8 thoughts on “1940 Census – Jacob and Gertrude (Brunt) Cleage

  1. Ugh. Maybe they were fostering or caring for children of a friend or relative? Of course, with names of John and Jacob it will be almost impossible to find them in 1930 without using a surname. And I’d be more than cautious about income levels with the a lodger as the informant. Can’t imagine sharing that information with one’s tenants. Again, ugh.

    1. Susan, they often had family living with them. In 1910 my grandfather and brother Henry shared their home. In 1930, Gertrude’s 26 year old nephew lived with them. I tried looking back to see if there were any of Gertrude’s nephews named John and Jacob but I haven’t researched her family that well. I’m not taking any of it as sure except for the address of the house and the residents. I’m not sure about education levels or income. Who discusses any of that with a lodger? That household was disappointing.

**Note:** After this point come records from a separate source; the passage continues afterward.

Relaxed structures from a DFT study of interstitial H in amorphous Ga-Zn oxide (Ga:Zn = 1:1)

They can include metastable forms and reference structures, such as a clean host or a free molecule. Learned potentials proposed many of the starting structures, and made any amorphous part.

A periodic cell (Ga36HO90Zn36, charge +1), relaxed in r2SCAN:
163
Lattice="12.5286 0 0 0 12.5286 0 0 0 12.5286" pbc="T T T"
O 8.847 10.073 0.042
Zn 9.093 4.517 0.109
O 1.497 8.594 0.244
O 2.341 2.557 0.294
O 4.373 0.528 0.483
O 7.418 1.064 0.488
Ga 2.983 7.255 0.528
O 9.919 2.814 0.625
Ga 11.776 3.023 0.552
O 3.411 5.371 0.611
O 4.338 8.508 0.801
O 12.506 4.776 1.029
O 12.158 10.481 0.981
O 5.634 3.821 1.091
O 11.396 7.614 1.122
Ga 6.894 6.487 1.431
O 7.953 7.941 1.646
Ga 0.229 8.821 1.646
Ga 7.905 9.791 1.607
Zn 9.081 1.416 1.749
Zn 6.304 2.212 1.765
O 8.421 5.389 1.761
O 12.359 1.939 1.901
Zn 12.022 12.306 1.856
Zn 9.707 7.179 2.046
O 6.162 10.311 2.118
O 10.067 12.386 2.078
Ga 4.318 4.65 2.165
O 1.956 6.957 2.187
Ga 4.418 9.687 2.191
Zn 1.743 2.27 2.329
Ga 1.206 5.287 2.417
O 3.238 11.03 2.404
Zn 4.176 0.186 2.456
O 5.455 6.268 2.557
O 2.552 4.091 2.754
O 6.003 0.708 2.968
O 7.962 2.561 3.004
O 8.66 10.187 3.23
Ga 8.553 4.306 3.346
O 3.082 1.425 3.406
O 0.711 9.101 3.398
Zn 11.243 2.665 3.498
O 0.524 12.217 3.478
O 10.336 4.304 3.616
O 5.119 3.752 3.677
Zn 1.836 10.889 3.743
Zn 6.574 11.279 3.728
O 10.336 7.519 3.825
O 4.04 8.705 3.776
Ga 9.668 11.761 3.789
Ga 5.428 7.488 3.946
Zn 2.144 7.824 3.967
O 0.463 5.375 4.116
Ga 7.038 1.494 4.374
Zn 8.773 8.592 4.443
O 10.593 0.99 4.517
O 0.401 2.476 4.532
Ga 3.933 2.551 4.541
Zn 11.598 8.961 4.493
Zn 11.127 5.875 4.624
O 6.842 8.351 4.61
O 8.009 12.379 4.617
O 7.638 5.233 4.659
Ga 12.443 0.707 4.837
O 10.699 10.622 4.845
Ga 5.865 4.83 4.977
Ga 1.192 4.009 5.164
O 4.746 6.303 5.184
O 5.338 1.673 5.442
O 5.574 11.196 5.407
Zn 4.221 9.831 5.545
O 2.938 3.661 5.575
O 2.44 10.552 5.551
O 7.826 2.39 5.861
O 2.248 7.552 5.887
Zn 9.556 1.592 6.133
O 11.954 7.94 6.153
Zn 4.609 0.045 6.329
O 10.476 5.484 6.449
Zn 8.559 5.841 6.386
O 8.954 7.884 6.374
Zn 6.866 8.203 6.545
Zn 7.457 11.705 6.464
O 0.012 12.489 6.53
O 5.617 4.064 6.588
Zn 10.814 11.235 6.628
Ga 3.813 6.976 6.658
O 2.836 0.49 6.829
O 0.82 4.379 6.94
Ga 1.64 11.491 6.939
Ga 6.349 2.38 7.011
O 4.746 8.545 6.986
O 10.885 2.561 7.142
Ga 1.007 8.289 7.06
O 9.305 12.393 7.152
Ga 11.534 4.258 7.312
Ga 10.526 7.964 7.31
O 6.905 6.391 7.404
Zn 2.821 4.099 7.473
O 0.576 10.038 7.532
O 7.162 9.962 7.471
O 6.348 0.535 7.591
Zn 11.934 1.231 7.961
O 3.832 5.723 8.001
O 10.359 9.824 7.982
Ga 5.674 5.101 8.143
O 3.72 2.632 8.405
Ga 2.474 1.255 8.513
Zn 5.432 9.393 8.578
Ga 8.621 9.877 8.594
O 1.329 7.62 8.72
O 6.346 3.217 8.779
O 1.797 11.934 8.863
O 0.865 2.033 9.021
O 8.848 5.261 9.047
O 10.882 7.309 9
O 4.853 11.214 8.959
Zn 9.448 0.3 9.054
Zn 12.079 10.685 9.059
O 11.705 4.536 9.168
Zn 7.687 6.828 9.245
Ga 6.418 12.21 9.239
O 11.396 12.483 9.406
Zn 8.176 3.542 9.495
O 8.065 11.399 9.631
Ga 4.915 2.336 9.808
Ga 10.433 5.719 9.786
O 6.037 5.763 9.85
O 8.309 8.538 9.811
O 9.092 1.922 9.904
Zn 2.092 6.376 9.919
Zn 12.389 8.129 9.925
Ga 3.287 11.55 9.858
Ga 0.449 3.547 10.025
O 3.402 0.916 10.323
O 5.615 8.7 10.37
O 6.091 0.999 10.51
O 1.938 4.493 10.47
Zn 0.001 0.752 10.746
O 12.05 9.847 10.827
Ga 5.176 7.01 10.883
O 4.594 3.616 11.095
Zn 7.546 9.793 11.119
O 3.388 7.081 11.181
O 0.497 6.881 11.306
O 2.951 10.511 11.257
O 12.19 2.597 11.373
O 7.703 3.785 11.501
Zn 8.4 1.873 11.609
O 10.377 5.611 11.648
Zn 4.59 9.708 11.767
O 6.119 10.922 11.801
Ga 2.967 4.034 11.94
Ga 6.053 4.423 11.892
Zn 1.12 10.549 11.956
O 1.153 0.015 12.092
Ga 2.778 0.91 12.133
H 1.027 7.961 12.073
Ga 5.994 0.134 12.229
O 6.199 6.253 12.294
Zn 10.693 10.028 12.271
Ga 11.876 6.213 12.523

A periodic cell (Ga36HO90Zn36, charge +1), relaxed in HSE06:
163
Lattice="12.5286 0 0 0 12.5286 0 0 0 12.5286" pbc="T T T"
Ga 11.878 6.215 0.001
Zn 9.095 4.528 0.107
O 8.851 10.073 0.052
O 2.352 2.551 0.275
O 1.495 8.587 0.258
O 4.376 0.524 0.468
O 7.414 1.067 0.474
Ga 2.991 7.254 0.537
O 9.914 2.805 0.611
Ga 11.771 3.029 0.556
O 3.413 5.369 0.609
O 4.329 8.518 0.803
O 12.503 4.78 1.035
O 12.158 10.482 0.981
O 5.624 3.811 1.089
O 11.401 7.613 1.127
Ga 6.897 6.489 1.422
O 7.958 7.938 1.632
Ga 0.225 8.827 1.645
Ga 7.908 9.785 1.612
Zn 9.065 1.407 1.748
Zn 6.312 2.207 1.761
O 8.414 5.387 1.759
O 12.36 1.954 1.903
Zn 12.013 12.302 1.875
Zn 9.709 7.187 2.051
O 6.167 10.298 2.123
O 10.063 12.391 2.095
Ga 4.322 4.655 2.159
O 1.968 6.946 2.192
Ga 4.425 9.685 2.195
Zn 1.759 2.281 2.294
Zn 4.175 0.191 2.441
Ga 1.21 5.286 2.422
O 3.255 11.027 2.418
O 5.462 6.272 2.548
O 2.556 4.093 2.736
O 6.002 0.708 2.97
O 7.957 2.558 3.005
O 8.66 10.184 3.228
Ga 8.547 4.302 3.338
O 3.086 1.435 3.387
O 0.71 9.097 3.393
Zn 11.254 2.664 3.515
O 0.515 12.212 3.49
O 10.326 4.293 3.592
O 5.116 3.765 3.673
Zn 1.842 10.898 3.745
Zn 6.568 11.286 3.725
O 10.338 7.515 3.829
O 4.053 8.7 3.773
Ga 9.66 11.754 3.797
Ga 5.436 7.483 3.942
Zn 2.152 7.832 3.965
O 0.46 5.349 4.113
Ga 7.036 1.49 4.374
O 10.59 0.983 4.526
Ga 3.933 2.56 4.52
Zn 8.78 8.594 4.45
Zn 11.607 8.954 4.503
O 0.388 2.463 4.561
Zn 11.121 5.854 4.613
O 6.852 8.33 4.606
O 8.005 12.377 4.614
O 7.638 5.217 4.656
Ga 12.433 0.699 4.846
O 10.683 10.61 4.85
Ga 5.867 4.829 4.976
Ga 1.186 3.993 5.17
O 4.756 6.304 5.179
O 5.332 1.685 5.431
O 5.566 11.203 5.403
Zn 4.222 9.829 5.545
O 2.933 3.656 5.557
O 2.448 10.57 5.554
O 7.819 2.375 5.861
O 2.252 7.564 5.892
Zn 9.554 1.589 6.144
O 11.956 7.954 6.174
Zn 4.602 0.061 6.317
O 10.48 5.453 6.434
Zn 8.569 5.844 6.38
O 8.966 7.883 6.384
Zn 6.869 8.199 6.54
Zn 7.441 11.711 6.465
O 0.007 12.477 6.533
O 5.624 4.067 6.585
Ga 3.819 6.979 6.646
Zn 10.793 11.239 6.626
O 2.831 0.486 6.848
O 0.82 4.357 6.941
Ga 1.639 11.491 6.944
Ga 6.345 2.382 7.003
O 4.752 8.541 6.981
Ga 1.012 8.285 7.074
O 10.885 2.554 7.157
O 9.291 12.392 7.158
Ga 11.537 4.246 7.313
Ga 10.529 7.989 7.323
O 6.917 6.39 7.404
Zn 2.841 4.097 7.452
O 0.597 10.033 7.548
O 7.161 9.959 7.465
O 6.329 0.542 7.588
Zn 11.946 1.228 7.962
O 3.846 5.722 7.974
O 10.352 9.833 7.99
Ga 5.681 5.112 8.134
O 3.71 2.632 8.414
Ga 2.473 1.253 8.525
Zn 5.43 9.394 8.577
Ga 8.611 9.881 8.59
O 1.322 7.611 8.727
O 6.341 3.22 8.766
O 1.794 11.933 8.865
O 0.867 2.031 9.039
O 10.874 7.308 9.002
O 4.847 11.211 8.962
Zn 9.444 0.295 9.064
O 8.853 5.259 9.066
Zn 12.095 10.704 9.064
O 11.71 4.537 9.166
Ga 6.402 12.214 9.231
Zn 7.691 6.824 9.251
O 11.392 12.49 9.411
Zn 8.163 3.54 9.501
O 8.046 11.401 9.618
Ga 4.92 2.349 9.798
Ga 10.439 5.716 9.786
O 6.031 5.77 9.841
O 8.297 8.55 9.805
O 9.073 1.917 9.904
Zn 12.381 8.122 9.93
Ga 3.282 11.548 9.854
Ga 0.448 3.551 10.029
Zn 2.076 6.388 9.952
O 3.399 0.908 10.314
O 5.604 8.691 10.366
O 6.071 0.999 10.495
O 1.93 4.497 10.484
Zn 0.008 0.772 10.743
O 12.053 9.848 10.822
Ga 5.176 7.006 10.88
O 4.597 3.619 11.092
Zn 7.558 9.813 11.121
O 3.394 7.078 11.194
O 2.953 10.511 11.25
O 0.49 6.89 11.319
O 12.188 2.612 11.38
O 7.7 3.796 11.508
Zn 8.442 1.907 11.634
O 10.389 5.61 11.647
Zn 4.592 9.706 11.758
O 6.119 10.929 11.799
Ga 2.973 4.035 11.937
Ga 6.049 4.418 11.902
Zn 1.124 10.55 11.952
O 1.163 0.016 12.076
Ga 2.785 0.906 12.117
H 1.028 7.964 12.092
Ga 5.995 0.141 12.209
O 6.196 6.245 12.292
Zn 10.699 10.031 12.266

A periodic cell (Ga36HO90Zn36, charge +1), relaxed in r2SCAN:
163
Lattice="12.5286 0 0 0 12.5286 0 0 0 12.5286" pbc="T T T"
Zn 9.088 4.475 0.104
O 8.91 10.226 0.148
O 2.34 2.554 0.282
O 1.511 8.641 0.3
O 4.325 0.513 0.523
O 7.355 1.055 0.488
Ga 2.849 7.323 0.457
Ga 11.825 3.074 0.571
O 3.35 5.4 0.587
O 10.003 2.918 0.805
O 4.33 8.473 0.783
O 11.371 7.693 1.045
O 12.125 10.494 1.014
O 5.61 3.852 1.082
O 12.514 4.814 1.065
Ga 6.887 6.477 1.425
H 9.635 11.718 1.356
O 7.964 7.934 1.557
Ga 0.287 8.826 1.635
Ga 7.855 9.757 1.627
Zn 12.463 12.364 1.589
Zn 8.989 1.531 1.655
Zn 6.218 2.237 1.788
O 8.406 5.386 1.77
O 12.42 1.917 1.872
Zn 9.717 7.164 2.004
O 9.953 12.391 1.989
Ga 4.297 4.705 2.142
O 1.945 6.956 2.225
Ga 4.369 9.65 2.168
O 6.131 10.278 2.155
Zn 1.8 2.317 2.298
O 3.217 11.011 2.427
Zn 4.131 0.164 2.506
Ga 1.205 5.301 2.454
O 5.459 6.281 2.567
O 2.564 4.109 2.764
O 5.969 0.707 2.967
O 7.913 2.569 3
O 8.71 10.174 3.194
Ga 8.54 4.311 3.349
O 3.067 1.439 3.43
Zn 11.25 2.67 3.434
O 0.698 9.088 3.423
O 0.528 12.189 3.417
O 5.105 3.769 3.669
O 10.31 4.271 3.674
Zn 6.506 11.29 3.736
O 10.327 7.484 3.798
O 4.035 8.706 3.786
Zn 1.802 10.833 3.763
Ga 9.657 11.739 3.827
Ga 5.428 7.5 3.956
Zn 2.138 7.81 3.982
O 0.445 5.339 4.148
O 10.562 0.928 4.4
Ga 7.017 1.49 4.372
Zn 8.793 8.582 4.442
O 0.355 2.457 4.532
Ga 3.925 2.579 4.547
Zn 11.589 8.923 4.483
Zn 11.111 5.853 4.64
O 6.857 8.362 4.603
O 7.98 12.355 4.593
O 7.633 5.238 4.67
Ga 12.428 0.675 4.766
O 10.694 10.593 4.849
Ga 5.86 4.835 4.972
Ga 1.155 3.972 5.202
O 4.757 6.314 5.2
O 5.33 1.687 5.448
O 5.559 11.205 5.435
Zn 4.209 9.829 5.55
O 2.912 3.655 5.598
O 2.43 10.546 5.57
O 7.831 2.361 5.851
O 2.241 7.556 5.898
Zn 9.563 1.555 6.082
O 11.947 7.925 6.156
Zn 4.589 0.066 6.337
Zn 8.549 5.852 6.394
O 8.961 7.889 6.373
O 10.459 5.479 6.472
Zn 6.872 8.201 6.545
Zn 7.449 11.691 6.464
O -0.001 12.492 6.479
O 5.652 4.074 6.595
Zn 10.853 11.189 6.637
Ga 3.802 6.978 6.669
O 2.813 0.489 6.838
Ga 1.617 11.493 6.94
Ga 6.366 2.384 7.019
O 0.79 4.333 6.98
O 4.755 8.543 6.977
O 10.877 2.521 7.098
Ga 0.993 8.301 7.068
O 9.315 12.362 7.11
Ga 11.491 4.229 7.327
Ga 10.529 7.94 7.329
Zn 2.813 4.093 7.502
O 6.927 6.411 7.451
O 7.16 9.957 7.492
O 0.512 10.058 7.504
O 6.351 0.537 7.595
Zn 11.947 1.217 7.937
O 3.845 5.712 7.997
O 10.342 9.814 7.998
Ga 5.688 5.112 8.152
O 3.735 2.599 8.391
Ga 2.46 1.249 8.525
Zn 5.422 9.379 8.579
Ga 8.614 9.869 8.617
O 1.405 7.675 8.72
O 6.364 3.21 8.793
O 1.8 11.909 8.868
Zn 9.467 0.303 9.002
O 0.846 1.996 9.049
O 10.935 7.324 9.007
O 4.866 11.213 8.973
O 8.896 5.327 9.123
Zn 12.031 10.645 9.075
O 11.626 4.442 9.183
Ga 6.424 12.208 9.232
Zn 7.699 6.847 9.316
O 11.397 12.475 9.404
Zn 8.233 3.607 9.482
O 8.07 11.414 9.646
O 9.005 1.902 9.844
Ga 4.913 2.344 9.805
O 6.033 5.743 9.874
Ga 10.517 5.76 9.862
Zn 2.058 6.328 9.904
O 8.325 8.573 9.888
Ga 3.297 11.553 9.853
Ga 0.443 3.551 10.027
Zn 12.487 8.091 10.001
O 3.376 0.915 10.346
O 2.017 4.398 10.369
O 5.591 8.678 10.352
O 6.08 0.976 10.547
Zn 12.511 0.746 10.766
O 12.065 9.807 10.829
Ga 5.139 6.999 10.883
O 4.602 3.594 11.108
O 0.342 6.519 11.052
O 3.351 7.081 11.139
Zn 7.634 9.872 11.173
O 3.005 10.615 11.326
Zn 8.028 1.762 11.393
O 12.205 2.599 11.396
O 7.686 3.742 11.508
O 10.327 5.643 11.717
Zn 4.595 9.666 11.758
Ga 2.965 4.04 11.924
Ga 6.052 4.441 11.872
O 6.14 10.879 11.865
Zn 1.171 10.402 11.958
Ga 2.742 0.884 12.146
O 1.084 12.517 12.213
Ga 5.922 0.074 12.288
O 6.186 6.258 12.291
Zn 10.748 9.86 12.293
Ga 11.897 6.25 12.515

A periodic cell (Ga36HO90Zn36, charge +1), relaxed in HSE06:
163
Lattice="12.5286 0 0 0 12.5286 0 0 0 12.5286" pbc="T T T"
Zn 9.089 4.466 0.103
O 8.918 10.236 0.167
O 2.353 2.552 0.27
O 1.508 8.617 0.303
O 4.315 0.5 0.514
O 7.337 1.053 0.478
Ga 2.86 7.321 0.469
Ga 11.824 3.077 0.576
O 3.348 5.397 0.592
O 10.005 2.908 0.802
O 4.322 8.485 0.784
O 12.144 10.486 1.012
O 5.593 3.84 1.082
O 12.519 4.816 1.066
O 11.38 7.681 1.057
Ga 6.891 6.48 1.414
H 9.612 11.706 1.37
O 7.971 7.931 1.544
Zn 8.979 1.523 1.64
Ga 0.291 8.817 1.635
Ga 7.863 9.75 1.64
Zn 12.505 12.363 1.581
Zn 6.225 2.233 1.79
O 8.396 5.382 1.765
O 12.43 1.93 1.873
Zn 9.72 7.164 2.009
O 9.923 12.383 1.997
Ga 4.301 4.711 2.14
O 1.953 6.949 2.233
Ga 4.381 9.649 2.173
O 6.14 10.27 2.156
Zn 1.816 2.332 2.277
O 3.234 11.004 2.445
Zn 4.127 0.167 2.499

I started pulling together all my information about Jacob and Gertrude and had to restrain myself from writing it all in this post.

  2. It’s frustrating when source documents contain information that is obviously incorrect. For my family, I’ve found major variations in the spelling of names from one census to the next.

    1. And those are only the ones we know about! Imagine the incorrect information we DON’T know about! I have one branch of the family where the only information I have is from the censuses and I can only wonder what is wrong.

  3. Disappointing! I would hold open some hope that you’ll find some of these folks in Gertrude’s line. This also interesting in terms of how heavily our governing procedures rely so heavily on the census.

    I have a feeling you’ll be finding the real answers eventually.

  4. Hello,

    My mother’s family’s name is also Cleage which I have just started researching and I can trace it via Marriage Documents and Census records back to Tennessee to 1848 to my Great Great Grandfather; Jefferson Jeff Cleage. As the person stated above, the names have been mispelled at manu official documents but when reviewing documents with signatures, you can clearly see that the correct spelling is “Cleage.” I have discovered that my Great Great Grandfather was more than likely born into slavery and owned by either Samuel or Dave Cleage (aka Clegg) but this is as far as I can get since it’s hard to obtain factual documents pertaining to African Americans; can you provide some guidance as to how I can go further? Thank you. You have a really awesome website and it’s really ironic that I came across your website while searching for my “Cleages.”

    1. Hi Sheryl. Can you email me at kriswms at bellsouth dot net? I may be able to help. Tell me what records you’ve found and who your mother is and where she grew up. Looking forward to you email. There aren’t a whole lot of Cleages out there! Not ironic at all. My family also came off of David Cleage’s plantation.